Why a Republican Plan for Paid Leave Has Stirred Concern About Social Security

Paid leave for new parents, long a Democratic cause, has become a Republican one, too. But policymakers don’t agree on what a leave plan should look like. Now some Republicans have a new idea: Let people collect Social Security benefits early to pay for time off after they have a baby.

Unlike some other proposals, this would require no new taxes. There’s a catch, though: Parents would have their Social Security benefits delayed when they retire to offset the costs.

Social Security has long been viewed as an untouchable part of the social safety net. By letting people tap it for parental leave, it would begin to feel more like an individual account — an idea conservatives have been trying to advance for decades.
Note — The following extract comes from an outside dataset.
Reported measurements

Task: give the experimental result for UGe2 (Cmmm, orthorhombic, Cmmm setting).
Answer: unit cell a = 4.04 Å, c = 4.12 Å

Task: give the experimental result for C9H6AuClN3PS3 (P-1, 100 K).
Answer: unit cell 14.09 Å³ per atom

The new parental leave plan comes from a right-leaning group called the Independent Women’s Forum, and its president, Carrie Lukas, who said Social Security was based on an antiquated idea of working life. “Women are a bigger part of the work force now, and they need support at different times of their lives rather than just starting at 67,” she said.

More broadly, Ms. Lukas has said that she hoped the proposal would “encourage an important mental shift” in the way people think about Social Security. If individuals view it as “property,” she reasons, it could lead to the embrace of personal accounts.

That reasoning is why some experts view the proposal as a backdoor way to try to curb the scale and cost of Social Security. They also said it could put women in a more precarious position in retirement, adding yet another financial penalty to the list that women pay when they become mothers. Women have lower earnings, smaller Social Security benefitsand less financial security in retirement because they spend a disproportionate amount of time away from work to raise children, research shows. Drawing down their Social Security benefits early could compound the problem.

“Here you have a situation where women live longer, but they tend to live both sicker and poorer because of the caregiving they do,” said Debra Ness, president of the National Partnership for Women & Families, a nonprofit that champions women’s economic security. “With this proposal, we would be asking them to borrow against the already inadequate support they receive from Social Security.”

Senator Joni Ernst of Iowa, a supporter of the idea, said it would provide women with more financial security by encouraging them to stay in the work force after they have children. “I think about those women that will leave the work force because that’s their only option, and this provides them a way to take some time off, spend time devoted to their family and then return,” she said.

The new proposal is one of several being considered by Ivanka Trump and others in the White House to expand paid leave beyond the 13 percent of workers who have access to it through their employers.